Posted at 12:57 PM, Apr 22, 2015
and last updated 2015-04-22 12:57:02-04

WASHINGTON — The same day that the Senate reached a deal on abortion language in a bill to combat human trafficking, the House of Representatives began considering legislation that is igniting a new controversy over the divisive social issue.

The House Oversight Committee approved a resolution on Tuesday night with a party line vote that would attempt to overturn a law passed by the District of Columbia Council in December that bans employers from taking punitive action against any employees for using abortion services or birth control. The bill could be scheduled for a full House vote as early as next week.

The new House resolution, sponsored by Tennessee Rep. Diane Black, says the D.C. law, the “Reproductive Health Non-Discrimination Amendment Act,” accomplishes the opposite of what its name implies.

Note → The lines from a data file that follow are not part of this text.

First-principles data

[PET-MAD-S 1.6 (machine-learned potential)] GaAsSSe3 (P1, #1), lattice parameters set to InAsSSe3 values: lowest q = 0 optical phonon frequency ν_opt (minus sign if imaginary) = 51.05 cm^-1
[DFT (r2SCAN)] HfNiTi2Si4 (hafnium nickel titanium silicide) (Pm, #6): average volume per atom = 15 Å³/atom
[r2SCAN+rVV10+SOC] Pt3NbSe2Te6 (P3m1, #156): average volume per atom = 25 Å³/atom
[BLYP] intermetallic CaLaIr (I4mm, #107): average volume per atom = 30 Å³/atom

Calculated properties

| compound | space group | theory | remark | E_form [eV atom⁻¹] | experiment |
|---|---|---|---|---|---|
| WRhNi₄ | F-43m, No. 216 | SevenNet-0 (machine-learned potential) | - | -0.14 | - |
| Hf₃TiC₂Si₂ | P3m1, No. 156 | DFT (r2SCAN) | - | -0.86 | - |
| Ga3AsSb2 | Imm2 | DFT (r2SCAN) | - | -0.29 | - |
| NbNiAl | F-43m, No. 216 | DFT (LDA) | - | -0.38 | - |
| Hf₄Si₂CN | P-3m1, No. 164 | DFT (LDA) | doubtful: it includes the strain energy of another functional's geometry | -1.20 | - |
| Y₂AlInI₈ | P-1, No. 2 | optB86b-vdW | doubtful: it includes the strain energy of another functional's geometry | -1.35 | - |
| RhPdAs | P4/nmm, No. 129 | DFT (r2SCAN) | - | -0.50 | - |
| CrB2 | R-3m | DFT (LDA) | doubtful: it includes the strain energy of another functional's geometry | -0.46 | CrB2 (hexagonal, P6/mmm): formation enthalpy -125.5 kJ/mol (298 K) |
| YPdGe₂ | R-3m, No. 166 | DFT (r2SCAN) | - | -0.76 | - |
| SrCu₄Sb₂ | R-3m, No. 166 | rev-vdW-DF2 | - | -0.25 | - |
| Cs2PbSe2O8 | R-3m | rVV10 | doubtful: it includes the strain energy of another functional's geometry | -1.30 | - |
| SbS₂ | C2/m, No. 12 | r²SCAN+D3(BJ)-ATM+SOC | doubtful: it includes the strain energy of another functional's geometry | -0.32 | - |
| TiOs2Ge | Fm-3m | PET-MAD-S 1.6 (machine-learned potential) | - | -0.47 | - |
| La2ScGe2 | Immm | DFT (LDA) | - | -0.78 | - |
| BaPdZn₂ | R-3m, No. 166 | PET-OMAD-S (machine-learned potential) | - | -0.40 | - |
| K₂SF₆ | Fm-3m, No. 225 | WC | - | -2.13 | - |
| MgSiAs₂ (magnesium silicon arsenide) | Cm, No. 8 | PET-MAD-S 1.6 (machine-learned potential) | - | -0.36 | - |
| Zn₇Se₂Te₅ | R3m, No. 160 | DFT (r2SCAN) | - | -0.62 | - |
| TaCoGe | P4/nmm, No. 129 | MACE-MPA-0 (machine-learned potential) | - | -0.35 | - |
| Sc2SiTe | R3m | DFT (r2SCAN) | - | -1.02 | - |
| Re₂SSeTe₂ | P3m1, No. 156 | r²SCAN+D3(BJ) | - | -0.02 | - |
| Mn2PtGe | P4/mmm | DFT (r2SCAN) | - | -0.38 | - |
| double perovskite strontium aluminum tantalate | Fm-3m, No. 225 | DFT (LDA) | - | -3.53 | - |
| TaCu₃ | P4/mmm, No. 123 | BEEF-vdW | - | 0.10 | - |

Calculated properties

Formula & Space group & System & Theory & Remark & Result \\
\hline
wurtzite MgTe & - & Nb(Mg) center, 1 out of 24 & r2SCAN meta-GGA & - & total spin moment m_s of the cell 3 μ_B; largest single-site spin moment (m_max) 2.148 μ_B \\
Mn₂VS₄(110) surface & C2/m & 9.2 Å slab & HSE06 hybrid DFT & doubtful: it includes the strain energy of another functional's geometry & E_surf 0.49 J/m^2 \\
Ca₂Pt₃Zn & R-3m & Oᵢ⁰ center, 24 atoms per supercell, pure elements as reference & MACE-MPA-0 (machine-learned potential) & - & ΔE_f -1.49 eV \\
Mg₅Zn₃ & P6₃/mcm & Sn(Mg) center (8-fold site), 1 out of 20 & r2SCAN meta-GGA & - & electronic DOS in a window of about ±0.4 eV centered on the Fermi energy 0.333 states/eV per atom \\
NbW₃ & Fm-3m & V(W)⁰ center (next to 4 Nb and 4 W), 32-atom simulation cell & r2SCAN meta-GGA & - & electronic DOS in a window of about ±0.4 eV centered on the Fermi energy 0.518 states/eV per atom \\
V₈Rh & I4/mmm & Vac(V)⁰ center (next to 2 Rh and 6 V), 27-atom simulation cell & r2SCAN+rVV10+SOC & - & electronic DOS in a window of about ±0.4 eV centered on the Fermi energy 1.181 states/eV per atom \\
In5NP2As2 & Cm & (010) surface, 4.1 Å film & HISS & - & valence band maximum below the vacuum level 6.05 eV \\
NbSe2 & P63/mmc & As substituting for Nb (site 1 of 2), 1 in 12 & DFT (PBEsol) & doubtful: it includes the strain energy of another functional's geometry & ΔE_sub 3.36 eV \\
Li₂NiO₃(010) surface & C2/m & 8.4 Å slab & r2SCAN meta-GGA & doubtful & electron affinity 5.74 eV \\
V₈Al(110) surface & I4/mmm & 12.6 Å slab & DFT (PBEsol) & - & vacuum work function 4.86 eV \\
YV₆Sn₆ & P6/mmm & - & vdW-DF2 & - & electronic DOS in a window of about ±0.4 eV centered on the Fermi energy 0.670 states/eV per atom \\
CaIn2Ir4Ge4 & - & (001) film, about 13 Å thick (on the ordered crystal's own axes) & vdW-DF3-opt1 & - & vacuum work function 5.04 eV \\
{"compound": "CuAuGa₂Se₄", "space_group": "I-42m", "method": "r²SCAN", "number of electrons in occupied 4p states per Ga atom": 1.7, "number of electrons in occupied 4p states per Se atom": 4.6, "band center ε_4p − EF of occupied Se states [eV]": -3.99}
{"compound": "LiInZrBr6", "space_group": "P-31c", "method": "r2SCAN+rVV10", "effective mass of electrons in the (001) plane [m₀]": 1.5, "electron effective mass along the c axis [m₀]": 1.0}
{"compound": "Cs₄(O₂)₆Br", "space_group": "Im-3", "method": "r²SCAN", "magnetization M [μ_B/atom]": 0.18}
{"compound": "La₂Pd₄SnGe₃", "space_group": "P-4m2", "method": "r²SCAN", "electronic density of states at the Fermi level N(EF) [per eV per atom]": 0.60}
{"compound": "Cs₂SrZn₂S₄", "space_group": "C2/m", "method": "HSE", "theoretical band gap [eV]": 3.49}
{"compound": "Zn₂Ga₆Al", "space_group": "R3", "method": "r²SCAN", "abs. cross section per particle volume (small sphere in water, 400–700 nm) [μm²/μm³]": 4.3, "abs. cross section per particle volume (small sphere in water, 700–1350 nm) [μm²/μm³]": 1.2}
{"compound": "LiMnPa₂Se₆", "space_group": "R3", "method": "r2SCAN+rVV10", "formation energy relative to the convex hull [meV per atom]": 83, "atomisation energy per atom [eV per atom]": 4.85, "ρ_calc [g cm⁻³]": 6.34, "formation energy per atom including spin-orbit coupling [eV per atom]": -1.358}
{"compound": "LaGa4Al", "space_group": "Cmcm", "method": "r²SCAN", "modulus of rigidity [GPa]": 25.9, "Young's modulus [GPa]": 68.8, "Poisson coefficient": 0.33, "ρ_calc [g cm⁻³]": 6.09, "hydrostatic bulk modulus [GPa]": 67.0, "elastic anisotropy index Aᵁ": 0.72}
{"compound": "MnH₂I₄", "space_group": "P-1", "method": "r2SCAN+U+rVV10", "electron band mass [m₀]": 1.80}
{"compound": "Sc₂TaRh₅B₂", "space_group": "P4/mbm", "method": "r²SCAN", "number of electrons in occupied 2p states per B atom": 2.5, "band center ε_2p − EF of occupied B states [eV]": -4.63}
{"compound": "MnRuAl2", "space_group": "P4/mmm", "method": "r²SCAN", "plasma energy ħω_p [eV]": 3.21, "rms electron group velocity at EF [×10⁵ m/s]": 4.84, "product of electrical resistivity ρ and carrier mean free path λ [×10⁻¹⁶ Ω m²]": 24.2, "ħω_p,min [eV]": 3.05, "plasma frequency along the direction where it is highest [eV]": 3.29, "resistivity × MFP along the best axis [×10⁻¹⁶ Ω m²]": 21.5}
{"compound": "CsSn", "space_group": "I4₁/acd", "method": "r2SCAN shifted to the HSE06 gap", "theoretical absorption onset energy minus bandgap [eV]": 0.16, "direct absorption onset at α = 10 μm⁻¹ [eV]": 1.73, "direct absorption coefficient at 589 nm [per μm]": 25, "ideal PCE at 0.5 μm absorber thickness (direct transitions only) [%]": 29.1}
DFT results

Calculations on MnCo2Zn intermetallic [No. 44] with DFT-r2SCAN yield a real part of the dielectric function at 633 nm of -0.80 and an imaginary part of the dielectric constant at a wavelength of 633 nm of 16.

With r²SCAN+rVV10, we obtain for Mn2AsTe2 [No. 166] a real part of the dielectric function at 633 nm of -5.4 and an imaginary part of the dielectric constant at a wavelength of 633 nm of 14.

With DFT-r2SCAN, we obtain for SrPd2Zn2 intermetallic [No. 139] a real part of the dielectric function at 633 nm of -10 and an imaginary part of the dielectric constant at a wavelength of 633 nm of 9.7.

With DFT-r2SCAN, we obtain for SrCaAuGa [Amm2] a real part of the dielectric function at 633 nm of -7.8 and an imaginary part of the dielectric constant at a wavelength of 633 nm of 10.

Calculations on ScZrGe (scandium zirconium germanide) [No. 139] with DFT-r2SCAN yield a real part of the dielectric function at 633 nm of 8.1 and an imaginary part of the dielectric constant at a wavelength of 633 nm of 20.

Calculations on Ta7Mo5 intermetallic [No. 65] with DFT-r2SCAN yield a real part of the dielectric function at 633 nm of -0.84 and an imaginary part of the dielectric constant at a wavelength of 633 nm of 22.

With DFT-r2SCAN, we obtain for Pd2Au2Zn intermetallic [No. 12] a real part of the dielectric function at 633 nm of -7.0 and an imaginary part of the dielectric constant at a wavelength of 633 nm of 14.

With DFT-r2SCAN, we obtain for Sc3Pd2 intermetallic [No. 127] a real part of the dielectric function at 633 nm of -6.3 and an imaginary part of the dielectric constant at a wavelength of 633 nm of 13.

Calculations on La2PS [No. 59] with r²SCAN+rVV10 yield a real part of the dielectric function at 633 nm of 4.6 and an imaginary part of the dielectric constant at a wavelength of 633 nm of 1.2.

With r²SCAN+rVV10, we obtain for BaMnC (barium manganese carbide) [No. 129] a real part of the dielectric function at 633 nm of -0.79 and an imaginary part of the dielectric constant at a wavelength of 633 nm of 10.

Calculations on Pd3AgGa2 intermetallic [No. 123] with DFT-r2SCAN yield a real part of the dielectric function at 633 nm of -7.6 and an imaginary part of the dielectric constant at a wavelength of 633 nm of 11.

With r²SCAN+rVV10, we obtain for HgBiSb (mercury bismuth antimonide) [No. 12] a real part of the dielectric function at 633 nm of -31 and an imaginary part of the dielectric constant at a wavelength of 633 nm of 9.7.

With r²SCAN+rVV10, we obtain for La4PTeS2 [No. 10] a real part of the dielectric function at 633 nm of 1.3 and an imaginary part of the dielectric constant at a wavelength of 633 nm of 1.9.

With DFT-r2SCAN, we obtain for Ca2Mg2Zn intermetallic [No. 15] a real part of the dielectric function at 633 nm of -14 and an imaginary part of the dielectric constant at a wavelength of 633 nm of 9.0.

With DFT-r2SCAN, we obtain for AgIn6Sn intermetallic [No. 2] a real part of the dielectric function at 633 nm of -27 and an imaginary part of the dielectric constant at a wavelength of 633 nm of 17.

With DFT-r2SCAN, we obtain for Ti3Ni2Ir2 [C2/m] a real part of the dielectric function at 633 nm of 6.1 and an imaginary part of the dielectric constant at a wavelength of 633 nm of 32.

A (100)-oriented surface of HfZrTi₂O₈ (I4̄m2, No. 119) (thickness t = 3.4 Å) was studied in r²SCAN, where its theoretical E_gap equals 3.70 eV. A 2D sheet of 2H-tungsten ditelluride (4-layer) was studied in r2SCAN+rVV10, where its E_vac − E_VBM equals 4.78 eV. When undoped ZnS (zincblende, F-43m) is measured, the band gap is 3.8 eV (direct). An As dopant on a S site (site 1 of 3) in zinc sulphide (R3m, No. 160) (substitution level 1/12) was studied in LDA (remark: doubtful: the moment doesn't fit the electron count, so bands are partly filled on this k-mesh), where its theoretical maximum gap around the Fermi energy equals 1.526 eV and its theoretical E_LUMO − E_HOMO equals 0.000 eV. Within PBE, a neutral missing Mo atom in NbMoRu₆ (P4/mmm, No. 123) (32-atom supercell at +2% (001) epitaxial strain) is found to have an average outward relaxation of the first-neighbor shell around the defect of -0.030 angstrom and a largest displacement of a host atom of 0.046 angstrom. HfTiS₄ (P2/m, No. 10) was studied in LDA, where its theoretical E_gap equals 0.00 eV. The (100) surface of Mo3Ag2 (C2/m) (13.6 Å film) was studied in r²SCAN, where its E_vac − EF equals 4.00 eV. Measurements on GeSe (Pnma) find a band gap of 1.26 eV (nanostructure, 4 layers, diffuse reflectance). A 2D sheet of alpha-germanium selenide (Pnma, No. 62) (3-layer) was studied in HSE06@PBE, where its theoretical E_gap equals 1.39 eV. A 2D sheet of 6H-cadmium iodide (P3̄m1, No. 164) (2-layer) was studied in PBEsol, where its E_vac − E_CBM equals 4.03 eV. A neutral As vacancy (next to 6 Al) in ScAl2As3 (P-6m2) (24-atom cell, from the pure elements) was studied in PBEsol, where its formation energy equals 1.84 eV. A (101̄0)-oriented surface of W₂Mo (P3̄m1, No. 164) (thickness t = 11.5 Å) was studied in LDA, where its γ_surf equals 3.76 J m⁻². A Zn dopant on a Si site (next to 3 Ni and 6 Pd) in Pd₃Ni₃GeSi₂ (P3, No. 143) (substitution level 1/6) was studied in PBE, where its substitution energy E_sub equals 1.04 eV. Within r²SCAN, an Ag dopant on an Ir site in cubic Laves phase YIr₂ (substitution level 1/16) is found to have an average DOS within approximately ±0.4 eV of the Fermi level of 0.647 states/eV per atom.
Computed values

Calculations on ordered Cd0.25Hg0.25Zn0.5S [I-4] with hybrid DFT (HSE06) yield a calculated lowest direct band-gap energy E_dir of 2.057 eV.

Calculations on Mg3ZnSeTe3 [Cm] (-1.5% biaxial strain in the (100) plane) with hybrid DFT (HSE06) yield a calculated lowest direct band-gap energy E_dir of 2.518 eV, a strain energy of 3.421 meV/atom and an average of the two in-plane principal stresses (tension taken as positive) of -1.210 GPa.

With rVV10, we obtain for SnSi3 [R-3m] a calculated lowest direct band-gap energy E_dir of 0.210 eV.

Calculations on ordered CdS0.2Se0.8 [R3m] with hybrid DFT (HSE06) yield a calculated lowest direct band-gap energy E_dir of 1.511 eV and a hole eff. mass (directional harmonic avg.) of 0.300 m0.

With hybrid DFT (HSE06), we obtain for Cs2Cd2F4BrCl [I4mm] a calculated lowest direct band-gap energy E_dir of 4.497 eV.

With evGW0@PBEsol, we obtain for AlSiP [P3m1] a calculated lowest direct band-gap energy E_dir of 2.713 eV.

Calculations on Bi3S3O2 [I4/mmm] with HSE06+D3(BJ) yield a calculated lowest direct band-gap energy E_dir of 0.738 eV.

With evGW@r2SCAN, we obtain for Mg2ZnO3 [P-6m2] (+1% isotropic strain within the (0001) plane) a calculated lowest direct band-gap energy E_dir of 5.470 eV.

With GW (G₀W₀@r2SCAN), we obtain for RbK2ReO4 [I-4] (external pressure of 5 GPa) a calculated lowest direct band-gap energy E_dir of 5.062 eV.

Calculations on Sb2TlO4F [C2/m] with B3PW91 yield a calculated lowest direct band-gap energy E_dir of 2.479 eV.

With DFT-LDA, we obtain for Sr2SnSe3 [P-3m1] a calculated lowest direct band-gap energy E_dir of 1.203 eV.

Calculations on ordered Sn0.1Si0.3Ge0.6 [Cm] (under +3.38% shear between [010] and [100]) with hybrid DFT (HSE06) yield a calculated lowest direct band-gap energy E_dir of 1.138 eV, a strain energy of 3.559 meV/atom and a shear component of the stress tensor of 1.462 GPa.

GGA-PBE gives ordered Zr0.75Hf0.25O2 (space group P-4m2) a volume of 11.4 Å³/atom.
GGA-PBEsol predicts that YIn5N6 (space group P2/m) (in the unit cell of YSc5N6) has a mean electron mass of 0.13 m_e.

“This coercive measure would ban pro-life organizations in D.C. from even considering a job seeker’s views on abortion as a condition of employment,” Black said in a statement. “This is an affront to the conscience rights of every American who believes, as I do, in the cause of protecting the unborn. Congress must not remain silent while this injustice unfolds.”

The Heritage Foundation and other conservative groups have pressed the GOP-led Congress to block the D.C. law. In an analysis published by two Heritage policy analysts, the group asserts that anti-abortion rights groups based in Washington would be faced with decisions about hiring candidates that could conflict with their beliefs.

“Organizations whose mission is to empower women facing unplanned pregnancies with physical and emotional support or who advocate for policies that affirm the dignity and value of both mother and child could be forced to provide health insurance for the life-ending procedure they oppose,” the report states.

House Democratic Leader Nancy Pelosi called this latest GOP abortion bill “outrageous.”

“Allowing employers to fire employees for using birth control, or in vitro fertilization, or any other reproductive health care service is an unconscionable intrusion into workers’ personal lives,” said Pelosi in a written statement on Monday. “By disapproving D.C.’s law, House Republicans would even allow employers to fire employees for the reproductive health decisions that their employees’ spouses and dependents make.”

Debate on the measure in the oversight panel became both heated and personal on Tuesday.

“This is a continued attack on religion and a person’s 1st Amendment rights of freedom of belief,” Rep. Tim Walberg, R-Michigan, said the committee’s markup on the bill.

But Democrats on the panel argued the GOP was once again raising a controversial issue and imposing its views on the District of Columbia.

“It is absurd and arrogant and ignorant that in 2015 we would be having these discussions,” Democratic Rep. Watson Coleman of New Jersey said Tuesday. She added she would come back for the vote but refused to listen to the debate on the issue.

Congress has the authority under the Constitution to nullify a law passed by the District of Columbia government. To roll back the bill, both the House and Senate need to pass a resolution of disapproval 30 days after the measure was transmitted to Capitol Hill. The resolution would need to be signed into law by the President.

But the chances that this move by the House will actually overturn the law are low. Time is running out, since the legislation was sent up to the Hill on March 6, and even if the measure is approved by the full House and Senate, the President Barack Obama is expected to veto it.

Earlier this year many of the anti-abortion rights groups were disappointed when House Republican leaders pulled a bill from the bill that would have banned so-called “late-term” abortions for women who are beyond 20 weeks into their pregnancy. The decision to move this legislation could help quell the criticism from those groups as GOP leaders are still negotiating changes to that bill to address internal divisions.